My partner and I decided to no longer be in a relationship.
That right there is the crux of it. Though I think the reason for our break up should certainly be acknowledged, as it was particularly difficult to understand whether or not it was time.
A little context first. We were together a little over three years and for the most part had a great relationship. So much in common, great conversation, and a deep love for one another.
Over the last few months however, I noticed that my feelings began changing. My feelings were based so much more on memories than the future and I’d find myself thinking back to when we had a particular moment rather than what we could be doing in the future. This confused me. I decided not to dwell on it too much, though I was constantly aware of it.

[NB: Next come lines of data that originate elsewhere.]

Calculated properties

r2SCAN+rVV10 run on AlBe2AgTe4 (I-4, No. 82) finished: formation energy per atom = -0.40 eV atom⁻¹
r2SCAN+U run on KVS2O8 (R-3, No. 148) finished: bulk elastic modulus = 27 GPa
DFT-r2SCAN run on SnZn2GeN4 (Pmn21, No. 31) finished: crystal density = 6.36 g cm⁻³, formation energy ΔEcp relative to the most competing phases = 11 meV/atom, cohesive energy of the solid = 3.86 eV atom⁻¹
DFT-PBE run on Mn2Ti (Fd-3m, No. 227) finished: crystal density = 6.87 g cm⁻³, formation energy ΔEcp relative to the most competing phases = 14 meV/atom, cohesive energy of the solid = 4.61 eV atom⁻¹, electronic density of states at the Fermi level N(EF) = 1.04 per eV per atom
DFT-r2SCAN run on VCrH4 (I41/amd), species: H2 finished: H2 release energy = 0.15 eV per molecule, first-step weight loss due to H2 release = 1.88 %
r2SCAN+rVV10 run on bismuth phosphate (BiPO4) (I41/amd, No. 141) finished: theoretical band gap Eg = 5.09 eV [measured: BiPO4 (P21/c): band gap 4.49 eV (powder, diffuse reflectance)]
r2SCAN fit to orders, Monte Carlo run on MnSrGe (P4/nmm, No. 129), transition: Néel finished: T_N (fit to magnetic configurations) = 203 K
HSEsol run on AlMg2AgS4 (Pnma, No. 62) finished: magnetic moment = 0.00 μB per atom
DFT-r2SCAN run on MoNaO2 (R-3m, No. 166) finished: crystal density = 5.96 g cm⁻³, formation energy ΔEcp relative to the most competing phases = 138 meV/atom, cohesive energy of the solid = 4.92 eV atom⁻¹, electronic density of states at the Fermi level N(EF) = 0.11 per eV per atom
DFT-PBEsol run on Hg2CuTi-type AlMnTi2 finished: formation energy per atom = -0.20 eV atom⁻¹
PET-OMat, harmonic (on a structure that the potential relaxed and DFT didn't) run on MnC3S (C2/m), element: C finished: lowest zone-center optical phonon frequency (MLIP, imaginary shown as negative) = 2 1/cm, MLIP highest zone-center phonon frequency without the non-analytical correction = 1585 1/cm, lowest phonon frequency at cell-doubling wavevectors from a machine-learning potential (negative if imaginary) = 1 1/cm, MLIP minimum phonon frequency ω_min (negative if imaginary, otherwise 0) = 0 1/cm, upper limit of the phonon spectrum predicted by an ML potential = 1629 1/cm, MLIP-predicted mean phonon wavenumber = 623 1/cm
PBEsol+U+V (U and V by linear response) run on FeNiKF6 (Pmmm, No. 47), element: Fe finished: energy gap at the PBEsol+U+V level = 4.13 eV
DFT-PBE run on Ga3Rh7 (C2/m, No. 12) finished: crystal density = 10.89 g cm⁻³, formation energy ΔEcp relative to the most competing phases = 33 meV/atom, cohesive energy of the solid = 5.17 eV atom⁻¹, electronic density of states at the Fermi level N(EF) = 0.75 per eV per atom
DFT-HSE06 run on Dion–Jacobson layered perovskite Ta3Ba2CsO10 finished: theoretical band gap Eg = 3.41 eV
DFT-r2SCAN run on MnPb2TeO6 (Fm-3m, No. 225) finished: μ_0M (r2SCAN) = 0.00 T
DFT-r2SCAN run on lutetium oxyselenide (Lu2O2Se) (P-3m1, No. 164) finished: volumetric elastic modulus = 128 GPa, shear modulus μ = 73 GPa, elastic modulus (E) = 185 GPa
r2SCAN+rVV10 run on PdTlPb (P4/mbm), no spin finished: formation energy per atom = -0.20 eV atom⁻¹
r2SCAN+rVV10 run on MoTeSe (P-3m1, No. 164) finished: magnetic moment = 0.00 μB per atom
DFT-PBE run on Ni3Th3Sb4 (I-43d, No. 220) finished: crystal density = 10.08 g cm⁻³, formation energy ΔEcp relative to the most competing phases = -179 meV/atom, cohesive energy of the solid = 5.31 eV atom⁻¹
DFT-r2SCAN run on Co2NbSi2 (I4/mmm, No. 139) finished: bulk elastic modulus = 223 GPa
DFT-r2SCAN run on Al2CaSb2O7 (R32, No. 155) finished: volume = 15.2 Å³ per atom
r2SCAN+rVV10 run on CaCs2Br4 (I4/mmm, No. 139) finished: formation energy per atom = -2.19 eV atom⁻¹
DFT-r2SCAN run on B2 RuHf finished: bulk elastic modulus = 209 GPa
DFT-r2SCAN run on Ir4FeMn5 (I41md, No. 109) finished: magnetic moment = 0.00 μB per atom
DFT-HSE06 run on alpha-cadmium sulfate finished: magnetic moment = 0.00 μB per atom
r2SCAN+rVV10 run on BeCa2P2 (Pnma, No. 62) finished: volume = 20.5 Å³ per atom
r2SCAN+U run on Ba3VO5 (P4/mmm) finished: volume = 16.6 Å³ per atom
DFT-r2SCAN run on Pd2LaSi (Pnma, No. 62) finished: magnetic moment = 0.00 μB per atom
DFT-r2SCAN run on RuSrSbO6 (P312, No. 149) finished: crystal density = 5.27 g cm⁻³, cohesive energy of the solid = 4.93 eV atom⁻¹
r2SCAN+rVV10 run on MoScI2Br4 (Pmma, No. 51) finished: volume = 32.8 Å³ per atom
DFT-r2SCAN run on Sc2AlGe2 (P4/mbm) finished: shear modulus μ = 65 GPa, elastic modulus (E) = 159 GPa
HSEsol run on Pt2Be2ZnS5 (Imm2, No. 44) finished: magnetic moment = 0.00 μB per atom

Then it hit me. I’d remained in love with the memories of my partner, but fallen out of love with her. This was horrific. My partner had not necessarily changed, n’or had I. There was no big immediate factor, no fight, no relationship-defining argument or anything of that sort. No, there was just an admittance that my feelings were no longer romantic.
Having the inevitable conversation regarding this was tough, really tough. To love someone but not be in love with them is very confusing, and throughout the conversation I found myself flicking back and forth constantly questioning myself. I was able to gain some respite in the revelation that my partner realised she felt the same way. It’s difficult to articulate feelings at the best of times. We did our best. We ended our relationship on good terms, with the hopes that in the future we could be friends.
I think it’s of so much importance to be ready to have these conversations with your partner, for a variety of reasons. We need to look after ourselves. Staying with someone for their benefit doesn’t benefit anybody, and is sure to only lead to resentment and no chance of friendship later down the line.
Whilst this is a particularly difficult time for me, I take great solace in the knowledge that I did the right thing by both myself and my partner. I have a great little network of friends, I love my job and have good prospects for the future. I don’t necessarily believe that things happen for a reason, but I certainly believe that we can take invaluable lessons from those things that do happen.